Truth and utility

  1. Consider the following proposition: “Cats eat mice.” How we can make more explicit the prediction inherent in that proposition? “If you see a cat and a mouse together, then you’re likely to see the cat chase and try to eat the mouse.” That conversion makes the proposition (i.e., the belief) “pay rent,” yes. But it doesn’t convert truth to utility—consider here the classic discussion with Jason about whether truth is ultimately just utility. After all, you may not care one way or another what happens when you see a cat and a mouse together. Utility only comes into play once you try to use the (purported) truth of the proposition that cats eat mice.
  2. We must of course distinguish between speaking truthfully and speaking usefully.
  3. People who are concerned above all with what’s useful for them in the short term—i.e., selfish, hedonistic people—are the least concerned with truth.
  4. If you read the classics in multiple languages, write for posterity, and travel the world, then you’re more likely to find the truth than a monoglot who stays in one place and debates about current events. More abstractly: Truth is perspective-neutral. The people who are the most truth-oriented are those who take into account the widest variety of perspectives (e.g., different languages, different eras).
  5. How we categorize is of course a matter of utility, and thus every proposition, no matter how supposedly wertfrei, will have snuck into it at least one utility-related implication. For example, consider the following proposition: “Lemons have seeds.” The word “lemon,” which is mutually exclusive with, say, the word “orange,” implies that there’s some kind of claimed utility difference between the range of phenomena 🍋 and the range of phenomena 🍊—a different kind of being may well not see the point in differentiating the two. That notwithstanding, though: Truth can be nevertheless untangled from utility because, e.g., the proposition “lemons have seeds” is true whether anybody cares about the indifference range 🍋 or not.
  6. That is: The proposition “lemons have seeds” is the prediction that if you open a lemon, then you’ll find seeds. It’s a separate question whether anybody would care or not.
  7. Some people check utility on a shorter timescale, and other people check utility on a longer timescale. Personally, I’m comfortable following a path of inquiry for months or even years without asking what I’m going to get out of it.
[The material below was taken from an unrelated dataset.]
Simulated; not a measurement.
{"film": "CoSi2", "face": "CoSi₂(111)", "precursor": "Co(iPr-amd)2", "co_reactants": ["SiH2Cl2"], "abbreviations": {"HiPr-amd": "N,N'-diisopropylacetamidine, C8H18N2", "iPr-amd": "N,N'-diisopropylacetamidinate, C8H17N2"}, "about": "A calculated cycle of thermal atomic layer deposition (ALD), in growth on one face of the film itself, so it says nothing of nucleation on another material. Its values are calculated, and use a measurement only where they say so. The precursor and the process may never have been tried, and volatility wasn't calculated. * marks an adsorbed species, (g) a gas and (s) a solid. Formulas show which atoms are joined, and no multiple bonds.", "caveat": "In rev-vdW-DF2's tests of this slab with Cl, CO and an adatom, a finer k-mesh than the energies' moved an energy of adsorption by up to 0.02 eV (1.6%), a wider cell (where the site was the same) by 0.01 eV (1.2%), and more held layers by 0.09 eV (7.5%), where the percentages are of those energies' mean size.", "series": ["Thermal ALD on CoSi₂(111) with SiH2Cl2, in which the metal's precursor changes", "Thermal ALD on CoSi₂(111) from Co(iPr-amd)2, in which the co-reactant changes", "Thermal ALD from Co(iPr-amd)2 and SiH2Cl2, in which the film or its face changes"], "conditions": "Co(iPr-amd)2 at 10 Pa for 2 s, then SiH2Cl2 at 100 Pa for 10 s, each followed by 5 s in vacuum.", "method": {"slab": "The slab was cut from the crystal at rev-vdW-DF2's lattice (a = 5.349 Å), and is 10.7 Å thick, with its lowest 50% of atoms held and Si outermost. In rev-vdW-DF2 it had the lowest surface energy of 18 endings of 9 low-index faces that aren't polar, each in its smallest cell, at chemical potentials midway between those of the film's equilibria with its two neighbouring solids.", "dft": "Plane-wave PAW DFT in our DFT code. Each adsorbed fragment and each step was calculated alone on a slab about 11 to 14 Å wide. Learned potentials proposed poses and paths, and rev-vdW-DF2 gave the structures and the adsorbates' harmonic vibrations. r²SCAN+rVV10, optB88-vdW and RPBE are single points on those. optB88-vdW is close kin to rev-vdW-DF2, so their agreement shows little. RPBE has no dispersion, and can leave a molecule unbound on those structures, which acts as a false barrier to its landing, so its kinetics means little for bulky precursors.", "network": "The steps were listed by rule: the loss of each ligand, the scissions of small fragments, chosen transfers of H and of ligands, and the ways to volatile products. A step outside that list may be faster. A metal complex or silane that any of our cycles doses is taken only in the pose in which it lands, even where a step makes it on the face. Some have a form that is lower by 0.2 to about 2 eV, so such a step can be far too slow. A larger ligand breaks down only by the one or two routes that a rough search with the learned potential PET-MAD found easiest, and takes H in one order. That choice matters: for one Ru precursor, adding other cycles' carbon fragments cut the growth 7 to 600 times, and the precursor's own deposition thousands of times.", "rates": "Harmonic transition-state theory, on the adsorbates' own modes less a saddle's lowest, with those under 50 cm⁻¹ raised to that, and ideal gases with their full entropy. There's no tunnelling, and equivalent paths count once. Diffusion and a molecule's landing in its adsorbed state are assumed to have no barrier. An atom joins or leaves a solid, with no barrier, as a bare adatom. On a flat face a lone one usually lies well above the solid, so the last ligand may leave more easily at a real step or island. A metal atom can also do so with one of the face's O, as at a kink, and in a further run with one halogen. Either can give etching, which may or may not be real. Where DFT's layers of a compound film's own elements, or of Al or Zn, gather into islands, atoms also pass straight between those and the solids, which can speed etching as well as growth, though a step's values are a lone adatom's. Other atoms first have to leave theirs.", "simulation": "Our own mean-field rate equations, with 15 sites a nm² and nothing fitted to measurements, ran from the clean face until the cycles repeated, or for 20 to 100 cycles. A longer run, or shorter time steps, can change an outcome, even one that isn't marked as still changing. By-products never return, one with a metal, Si or B but no C or H leaves no faster than its vapour pressure in that functional allows (where it isn't also a reactant, and the calculated solids and 100 Pa of O2 can make it up; RPBE's is often many powers of ten above the others', and can give false etching), and the face keeps its structure. In a cycle, residues stay on top and block the face, and a solid that their chemical potentials favour is only noted. The precursor was also run by itself, on the steps that all its cycles on this face share, and once more with its metal's carbides, nitrides, oxides and phosphides free to grow and one atomic layer of the film within reach. Any carbon of its own can also become graphite, with no barrier, in a third such run, and in no other. No other solid has a surface of its own, so the model can miss the growth of an oxide that ends a real window. The metal and each calculated compound of the film's two elements can grow, with no barrier to nucleation or to mixing, though a bare metal atom reaches a compound only through its pure solid, and one atomic layer of the earlier film can react in each cycle, or in the whole of a reactant's run by itself. Many windows rest on that depth: with four layers, the growth or the precursor used moved by over 10%, at the usual dose or a hundredfold one, at 59% of 1,936 points in compounds' windows in rev-vdW-DF2. Si or B that nothing takes up stays adsorbed, so its dose limits itself by assumption.", "crowding": "A fragment's binding weakens as in DFT's layers of it, or of one with the same two or more atoms other than H, and steeply beyond the densest, which a small cell can make too sharp for a large ligand. Any other, and NH3, is raised by the layer's spreading pressure times its van der Waals footprint, and if it's volatile by at most its binding. A gas with a calculated vapour pressure counts as volatile above 1e-4 Pa, a sharp switch that can itself set an onset. A metal complex's saddle is raised as its reactants are, and any other by the mean of its two sides. There are no hydrogen bonds between unlike species, so NH3 and H2O are hindered too much. In 267 of our rev-vdW-DF2 calculations of a fragment or a saddle in a layer of another, made after this rule was chosen, the mean rise was 0.60 eV, and 0.93 eV by this rule, whose mean error was 0.45 eV (68% of the rises' mean size). 67% of those layers were of O, H, NH or Cp, and 89% on pure metals. A full layer can jam, since a step's products need their whole size in it, which can give a false lack of growth. Growth can be very sensitive to those sizes: making one residue 7% smaller cut one cycle's a hundredfold, and giving fragments that differ only in H their own sizes, in place of one, moved some onsets by over 200 K, in several functionals alike. The model also assumes that H crowds only H, that bare metal atoms crowd only each other, that a co-reactant's own O, N, halogen, Si, B, Al or Zn species crowd only each other (but for O beside a halide or oxide precursor), and that all the rest crowd each other. In DFT's layers those groups do crowd each other. The assumption stands in for a real layer's defects and for reactions on top of it, so the groups' amounts can add up to more than a real face holds. One further run has a single group."}, "checks_against_measurements": ["This model missed our pass mark against published processes (70% of each outcome right, and temperatures within 50 K, better than guessing their median and 75% in order). So did an earlier version, whose cases guided its changes. It ran at its own doses, on flat faces, and is fitted to no case, but wasn't built blind to any. Growth counted, self-limited or not, at any temperature that the paper tried, unless one foreign solid stayed favoured. The figures are rev-vdW-DF2's. Its new cases are too few for a pass. Of 6 processes that grew the metal, it grew it in 3, but all of those are just old cases with one more dose. In 6 that grew an oxide or a nitride, it grew no metal, but nothing else either. For 7 precursors, its temperatures of decomposition were a mean 226 K from the published ones (43% of the absolute temperature; +162 K with its sign), or 123 K (24%; +37 K) if their carbon can become graphite, against 85 K for guessing their median. Many of the published ones are only upper bounds, and one is disputed. On the old cases, which are no test of the changes, it grew the metal in 19 of the 24 that did (RPBE in 4, and rev-vdW-DF2 in 1 if every adsorbate crowds every other), and wrongly in 3 of the 11 that didn't. It was off by 78 K (16%; +58 K) in 18 lowest reported temperatures of growth, against 47 K for guessing, and by 267 K (50%; +255 K) in 8 of decomposition, or 126 K (24%; +37 K) with graphite, against 86 K. Temperatures outside 50 to 650 °C count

  8. Purported truth: (a) A cat living in your house as the cause, and (b) the mice living in your house getting killed as the effect. Consider next the same purported truth except mixed with purported utility: (a) A cat living in your house as the means, and (b) the mice living in your house getting killed as the ends. The only difference here is between cause and effect and means and ends. If you don’t care whether there are mice in your house or not, then the proposition “cats eat mice” is a useless truth. But if you do care, and you want the mice gone, then that same proposition goes from a mere understanding of perspective-neutral cause and effect to cause-as-means, effect-as-ends.